Build the habit of writing out the state tuple before coding: (pos, tight, leading_zero, sum, residue, used_mask, last_digit). Most problems need only three of these; writing all candidates and crossing out the irrelevant ones prevents carrying bloat and prevents forgetting a necessary field.

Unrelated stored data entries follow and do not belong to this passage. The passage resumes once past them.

Calculated properties

MgZnSe2 (space group R3m, rhombohedral) by DFT (PBE) → bulk modulus K 54 GPa
Hf2Ti3N5 (space group I4/mmm) by MACE-MPA-0 (machine-learned potential) → average volume per atom 10.6 Å3/atom
rutile-type zirconium(IV) oxide (space group P42/mnm, tetragonal), lattice fixed to that of SnO2 by PET-MAD-S 1.6 (machine-learned potential) → lowest q = 0 optical phonon frequency ν_opt (minus sign if imaginary) -39.41 cm⁻¹
alpha-BeCl2 (space group Ibam) by r2SCAN+D3(BJ) → cell length a 5.178 Å, lattice constant b 9.737 Å, unit-cell edge length c 5.203 Å, ρ 2.023 g/cm^3, average nearest-neighbor distance ⟨d_NN⟩ 2.025 Å, minimum first-shell distance around Cl 2.025 Å; vs expt.: a = 5.285, b = 9.807, c = 5.227 Å (diffraction, on the paper's own axes), density = 1.9 g/cm³ (orthorhombic)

Computed values

We ran GGA-PBE on rhombohedral In3ScO6 (R-3) (50% unlike-species pairs, R-3 ordering) and found that its density is 6.219 g/cm³, its mean distance to the nearest neighbour is 2.127 Å, its lattice constant a is 5.523 Å and its lattice constant c is 29.43 Å.
We ran BLYP on tetragonal ordered Rb0.5Li0.5Au (P4/mmm) (pressurized to 2 GPa) and found that its computed band gap is 0.00 eV.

{"compound": "MnSb2O6", "space_group": "P-31m", "method": "r2SCAN+U+rVV10", "net magnetization [Bohr magnetons per atom]": 0.0, "expt.": "saturation moment per atom 0.5444 μB (powder, in a saturating field, 2.4 K, pulsed-field magnetisation up to 25 T)"}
When Na6(XeO6)(O2) (space group R-3) is calculated with HSE06, the calculated band gap is 0.91 eV.

When InGaTe2 (space group I4/mcm) is calculated with HSEsol, the calculated band gap is 0.00 eV.

We ran HSE06+D3 on BaHgCdSb2 (space group Pnma) and found that its calculated band gap is 0.33 eV.

When triclinic Cs2TlInSb2 (cesium thallium indium antimonide) (space group P-1) is calculated with HSE06, the calculated band gap is 1.03 eV.

When Dy2Pt2In (space group P4/mbm) is calculated with r2SCAN (remark: 4f levels left out), the calculated band gap is 0.00 eV.

When ZnBe2S3 (space group I-4m2) is calculated with HSE06, the calculated band gap is 4.03 eV.

We ran HSE06 on trigonal Ba16Ga8TaNb7O48 (space group P3m1) and found that its calculated band gap is 4.69 eV.

When SrB2O3F2 (space group P31m) is calculated with HSE06, the calculated band gap is 9.16 eV.

We ran r2SCAN+rVV10 on rhombohedral MgIn3AsSe4 (space group R3m) and found that its calculated band gap is 1.65 eV.

We ran PBEsol on AgNb3Ru3Te8 (space group R3) and found that its calculated band gap is 0.00 eV.

We ran HSE06 on tetragonal LaYTi2O5S2 (space group P4/nmm) and found that its calculated band gap is 1.88 eV.

When hexagonal ordered K0.5Li0.5O (space group P6_3/mmc) is calculated with DD-r2SCANH, the calculated band gap is 5.84 eV.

First-principles data

r2SCAN run on B substituting for Si at the Σ5 (310)[001] symmetric tilt grain boundary in fluorite NiSi2, substituting for Si 0.4 Å from the boundary plane, one solute atom per 0.92 nm² (remark: not checked against measurements; the solute relaxes over 1 Å off that site) finished: impurity segregation energy with respect to a substitutional lattice site in bulk NiSi2 (negative if bound) = -0.26 eV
Computed values

[DFT (PBE)] ordered Ge0.2Si0.8 in R3m, rhombohedral, neutral germanium vacancy (site 2 of 2), 30-atom supercell, Si-rich conditions (remark: doubtful: it includes the strain energy of another functional's geometry): formation energy = 3.22 eV
[DFT (PBEsol)] Ir3Te4Se4 in P-1, triclinic, neutral iridium antisite on the tellurium site (site 2 of 2), 33-atom supercell: density of states within about 0.4 eV of the Fermi level = 0.397 states/eV per atom
[optB88-vdW] Hg6S5I in P1, triclinic, far configuration (remark: doubtful: it includes the strain energy of another functional's geometry): interaction energy of the pair (negative for attraction) = 1.484 eV
[TPSS] AlB2-type YB2, chlorine-on-boron substitution, -1% biaxial strain in the (0001) plane, 1/16 doping (remark: doubtful: it includes the strain energy of another functional's geometry): substitution energy = 0.90 eV
[rSCAN] NbW4 in R-3m, rhombohedral: density of states within about 0.4 eV of the Fermi level = 0.386 states/eV per atom
[HSEsol] ordered W0.25Mo0.75O3 in Pm, monoclinic, nitrogen-on-oxygen substitution (site 10 of 12), 8.33% N-doped: net spin moment of the cell = 1 μB, largest spin moment on one atom = 0.714 μB
[DFT (PBE)] half-Heusler TiPtGe(110) in F-43m, cubic, d_slab = 6.3 Å: work function = 4.23 eV
[DFT (PBEsol)] ordered Ge0.5Sn0.5O2 in Pmn21, orthorhombic, neutral tin antisite on the germanium site, 24-atom cell, μ_i = μ_i(pure element): formation energy = 0.11 eV
[TPSS] BAl2As2Sb(100) in Imm2, orthorhombic, d_slab = 5.8 Å: ionization energy = 5.13 eV
[DFT (PBE)] CaC2-type BaO2, chlorine-on-oxygen substitution, 25% Cl-doped: mean distance from the doped site to its nearest neighbour = 3.190 Å, change in volume per atom = 32.78 %
[PET-OMat-S (machine-learned potential)] TiN(001), d_slab = 14.6 Å: surface energy = 1.10 J/m²
[SCAN] KLaO2 in R-3m, neutral K vacancy, 28-atom cell: net spin moment of the cell = 1 μB, largest spin moment on one atom = 0.092 μB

Simulation summary

trigonal IrRh6Co7 (P3m1, No. 156), copper incorporated on the cobalt sublattice (site 7 of 7), 14.3% Cu substitution by HSE06 hybrid DFT (remark: doubtful: the cell isn't fully relaxed) => electronic density of states near the Fermi level (within about 0.4 eV) 0.541 states/eV per atom, near-EF spin polarization -23.09 %, net μ_spin per cell 18.4 Bohr magnetons, highest spin magnetic moment among all atomic sites 2.396 Bohr magnetons
rutile VO2 (P42/mnm), Ru substituting for V, 25% Ru by MS-B86bl (remark: doubtful) => electronic density of states near the Fermi level (within about 0.4 eV) 0.452 states/eV per atom, near-EF spin polarization 79.70 %, net μ_spin per cell 1.008 Bohr magnetons, highest spin magnetic moment among all atomic sites 1.008 Bohr magnetons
| formula | space group | method | average energy of the polar longitudinal-optic modes [meV] |
|---|---|---|---|
| zinc-blende BeO | - | r²SCAN | 137 |
| orthorhombic SnIn2TeO8 | Cmmm, #65 | r²SCAN | 63 |
| rhombohedral Bi2SeS2 | R-3m, #166 | r²SCAN+rVV10 and r²SCAN | 24 |
| tetragonal GaRh2Ta2Sb | I-42d, #122 | r²SCAN | 32 |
{"formula": "layered perovskite K2MgF4", "expt.": "density 2.88 g/cm³ (pycnometry)", "xc": "DFT-r2SCAN", "density [g/cm³]": 2.88, "energy above competing phases [meV/atom]": -3, "cohesive energy [eV/atom]": 4.39}
{"formula": "LiGaI2", "sg": "P2_1/m", "xc": "r²SCAN+rVV10", "density [g/cm³]": 3.80, "energy above competing phases [meV/atom]": 67, "cohesive energy [eV/atom]": 2.71}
compound & symmetry & case & functional & density of states within about 0.4 eV of the Fermi level [states/eV per atom] \\
\hline
HfZrWMo3 & R3m & Re substituting for Mo, 1 in 12 & RPBE & 0.539 \\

Transfer / Where This Shows Up Later

  • S3 Software Design. Configuration validation (counting valid configs under constraints) has the same prefix-extension shape.
  • S5 Networking. IP address / subnet validation and enumeration under policy constraints is a digit-DP-style prefix walk.
  • S6 Databases. Cardinality estimation for range queries ("how many rows satisfy WHERE x BETWEEN L AND R and digit-sum-of-id = 10?") can use digit DP when the column has numeric constraints.
  • S7 Architecture. Counting valid policy sequences under per-step constraints is a digit DP in disguise -- each "digit" is a step, each constraint is a state field.
  • Phase 7 AI. Prefix-beam search in autoregressive language models resembles digit DP: the state is the prefix, transitions are token choices, pruning uses constraint satisfiability.

Check Yourself

  1. Why is $F(R) - F(L-1)$ the standard reduction for digit DP?
  2. Why must tight = True subproblems usually not be memoized?
  3. How would you add a "no two consecutive identical digits" constraint? What extra state field is needed?
  4. For "count numbers in $[0, N]$ with digit sum divisible by $k$," what is the full state tuple?
  5. Why is leading_zero a separate bit from tight?
  6. Generalize the framework to base $b$; what changes and what stays the same?

Mini Drill or Application

  1. Count integers in $[0, 10^6]$ with digit sum exactly $15$. Verify against a brute-force count.
  2. Count integers in $[1, N]$ ($N \le 10^{18}$) that contain at least one digit 7. Hint: count without any 7 and subtract.
  3. Count integers in $[L, R]$ with all-distinct digits ($N \le 10^9$). Use used_mask + leading_zero.
  4. Count integers in $[0, N]$ divisible by $k$. Add residue mod k to the state.
  5. Compute the sum of digit sums of all integers in $[0, N]$. Carry (count, sum) together.
  6. Count integers in $[L, R]$ whose binary representation has exactly $b$ ones (Hamming weight). Base-2 digit DP.
  7. Count integers in $[0, N]$ with no two adjacent equal digits. State needs last_digit and leading_zero.
  8. Count integers in $[0, N]$ whose digit-product is divisible by a target $k$; carry product_mod_k in the state. Be careful with digit 0 (sets product to 0, which is $\equiv 0 \pmod k$).
  9. Given a pattern of allowed digits per position (e.g., a regex like [0-9][13579]), count matches in $[L, R]$. State per position is already encoded in the allowed set; digit DP makes the counting $O(\log N)$.

Read This Only If Stuck

Before consulting external references: write out $F(N)$ for $N=9, 99, 999$ by brute force and compare against your digit DP. If all three match, the state and memoization structure is almost certainly correct. If any disagrees, 80% of the time the bug is in leading_zero, 15% in the memoization condition (tight == False only), and 5% in off-by-one on pos == len(N).